• _REQUIRED ACTION_
Across the listing below, how many lines contain "doubtful"? Answer with the number and nothing else.

• _RECORDS TO USE_
◆ ◆ ◆ ◆
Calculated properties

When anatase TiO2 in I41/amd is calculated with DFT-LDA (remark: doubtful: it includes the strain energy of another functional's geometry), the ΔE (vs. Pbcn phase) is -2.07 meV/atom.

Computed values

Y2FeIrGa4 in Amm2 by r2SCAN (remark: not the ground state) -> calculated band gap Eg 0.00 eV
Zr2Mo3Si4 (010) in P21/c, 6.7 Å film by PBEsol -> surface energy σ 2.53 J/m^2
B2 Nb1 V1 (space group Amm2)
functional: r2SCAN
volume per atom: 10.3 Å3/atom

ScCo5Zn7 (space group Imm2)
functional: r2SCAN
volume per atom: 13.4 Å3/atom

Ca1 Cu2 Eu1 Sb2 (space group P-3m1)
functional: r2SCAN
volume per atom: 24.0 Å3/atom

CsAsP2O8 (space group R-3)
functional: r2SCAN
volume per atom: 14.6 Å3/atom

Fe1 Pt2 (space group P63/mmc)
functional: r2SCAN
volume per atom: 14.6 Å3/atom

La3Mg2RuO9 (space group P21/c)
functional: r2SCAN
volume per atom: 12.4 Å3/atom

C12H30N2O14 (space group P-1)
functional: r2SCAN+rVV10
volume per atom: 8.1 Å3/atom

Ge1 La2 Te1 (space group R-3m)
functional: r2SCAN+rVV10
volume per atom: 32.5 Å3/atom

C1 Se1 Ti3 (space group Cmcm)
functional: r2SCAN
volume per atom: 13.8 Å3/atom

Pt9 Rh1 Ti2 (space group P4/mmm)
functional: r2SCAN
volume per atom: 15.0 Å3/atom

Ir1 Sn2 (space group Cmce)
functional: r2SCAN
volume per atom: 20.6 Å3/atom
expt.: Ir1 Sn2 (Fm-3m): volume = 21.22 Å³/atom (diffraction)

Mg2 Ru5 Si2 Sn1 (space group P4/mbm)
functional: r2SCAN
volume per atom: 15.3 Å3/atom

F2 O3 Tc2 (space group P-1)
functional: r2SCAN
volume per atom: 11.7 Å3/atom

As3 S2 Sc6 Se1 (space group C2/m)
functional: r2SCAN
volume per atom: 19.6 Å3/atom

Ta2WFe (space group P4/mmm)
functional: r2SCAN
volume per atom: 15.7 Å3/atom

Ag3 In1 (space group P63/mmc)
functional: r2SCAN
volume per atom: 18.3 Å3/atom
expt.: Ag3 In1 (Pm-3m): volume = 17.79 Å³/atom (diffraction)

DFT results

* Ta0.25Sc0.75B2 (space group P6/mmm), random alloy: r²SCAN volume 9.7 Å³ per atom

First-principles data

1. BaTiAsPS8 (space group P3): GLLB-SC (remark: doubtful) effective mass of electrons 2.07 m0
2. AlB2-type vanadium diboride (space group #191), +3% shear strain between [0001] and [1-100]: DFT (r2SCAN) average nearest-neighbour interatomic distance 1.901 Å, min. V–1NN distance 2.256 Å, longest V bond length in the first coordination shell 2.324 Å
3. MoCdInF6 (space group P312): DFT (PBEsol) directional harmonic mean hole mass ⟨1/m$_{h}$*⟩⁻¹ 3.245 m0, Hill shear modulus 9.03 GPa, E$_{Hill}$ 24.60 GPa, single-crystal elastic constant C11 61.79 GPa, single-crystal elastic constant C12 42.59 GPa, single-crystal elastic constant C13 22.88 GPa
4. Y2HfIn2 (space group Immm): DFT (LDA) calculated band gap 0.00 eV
◆ ◆ ◆ ◆
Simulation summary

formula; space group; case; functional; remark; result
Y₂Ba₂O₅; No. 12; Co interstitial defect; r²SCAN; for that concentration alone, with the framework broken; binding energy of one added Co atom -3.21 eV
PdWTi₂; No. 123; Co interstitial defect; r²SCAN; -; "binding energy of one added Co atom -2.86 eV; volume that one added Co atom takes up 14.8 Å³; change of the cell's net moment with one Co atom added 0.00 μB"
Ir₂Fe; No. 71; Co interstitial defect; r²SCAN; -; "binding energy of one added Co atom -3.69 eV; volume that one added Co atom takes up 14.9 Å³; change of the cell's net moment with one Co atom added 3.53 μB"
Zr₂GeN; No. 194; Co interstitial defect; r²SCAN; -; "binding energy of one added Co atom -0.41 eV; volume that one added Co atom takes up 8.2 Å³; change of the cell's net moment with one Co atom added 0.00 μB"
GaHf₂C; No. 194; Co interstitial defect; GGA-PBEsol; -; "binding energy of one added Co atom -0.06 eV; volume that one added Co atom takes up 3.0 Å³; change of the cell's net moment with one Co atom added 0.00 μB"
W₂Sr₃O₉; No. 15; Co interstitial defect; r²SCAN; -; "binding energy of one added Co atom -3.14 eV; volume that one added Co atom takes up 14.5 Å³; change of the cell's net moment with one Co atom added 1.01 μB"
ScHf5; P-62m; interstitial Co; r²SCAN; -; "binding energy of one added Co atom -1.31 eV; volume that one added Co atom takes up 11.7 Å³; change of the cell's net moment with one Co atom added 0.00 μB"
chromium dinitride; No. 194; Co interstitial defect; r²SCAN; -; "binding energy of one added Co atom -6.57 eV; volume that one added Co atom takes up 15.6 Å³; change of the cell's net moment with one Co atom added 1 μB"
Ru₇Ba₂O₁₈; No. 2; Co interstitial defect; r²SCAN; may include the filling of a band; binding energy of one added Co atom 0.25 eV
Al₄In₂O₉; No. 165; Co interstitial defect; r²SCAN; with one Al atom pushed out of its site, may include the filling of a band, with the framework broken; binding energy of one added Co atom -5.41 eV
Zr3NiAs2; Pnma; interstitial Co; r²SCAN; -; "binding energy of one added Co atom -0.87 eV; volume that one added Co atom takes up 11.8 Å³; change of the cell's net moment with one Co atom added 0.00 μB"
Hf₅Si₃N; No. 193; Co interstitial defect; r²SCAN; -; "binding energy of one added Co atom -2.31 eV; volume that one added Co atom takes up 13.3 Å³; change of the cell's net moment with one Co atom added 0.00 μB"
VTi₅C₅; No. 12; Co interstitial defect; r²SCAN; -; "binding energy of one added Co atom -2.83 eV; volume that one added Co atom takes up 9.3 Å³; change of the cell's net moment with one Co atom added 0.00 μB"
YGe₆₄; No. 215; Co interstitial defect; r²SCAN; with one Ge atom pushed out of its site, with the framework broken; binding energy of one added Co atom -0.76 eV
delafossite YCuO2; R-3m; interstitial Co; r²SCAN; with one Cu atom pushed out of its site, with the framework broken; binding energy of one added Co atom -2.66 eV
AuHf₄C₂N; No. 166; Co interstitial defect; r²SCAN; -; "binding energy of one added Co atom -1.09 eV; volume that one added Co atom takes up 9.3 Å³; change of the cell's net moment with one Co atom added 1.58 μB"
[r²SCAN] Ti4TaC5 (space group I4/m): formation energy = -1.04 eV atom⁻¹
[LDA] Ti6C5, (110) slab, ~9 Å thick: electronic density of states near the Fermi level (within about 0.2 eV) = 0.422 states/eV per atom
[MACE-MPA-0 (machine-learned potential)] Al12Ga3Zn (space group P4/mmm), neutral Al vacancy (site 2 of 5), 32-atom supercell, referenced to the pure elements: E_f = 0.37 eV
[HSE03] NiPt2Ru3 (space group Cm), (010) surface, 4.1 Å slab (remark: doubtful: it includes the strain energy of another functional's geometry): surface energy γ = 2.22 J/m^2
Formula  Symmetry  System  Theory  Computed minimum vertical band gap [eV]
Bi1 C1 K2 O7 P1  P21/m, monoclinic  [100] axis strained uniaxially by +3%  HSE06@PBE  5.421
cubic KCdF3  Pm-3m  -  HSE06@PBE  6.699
◆ ◆ ◆ ◆
• _WRITTEN REPLY_
3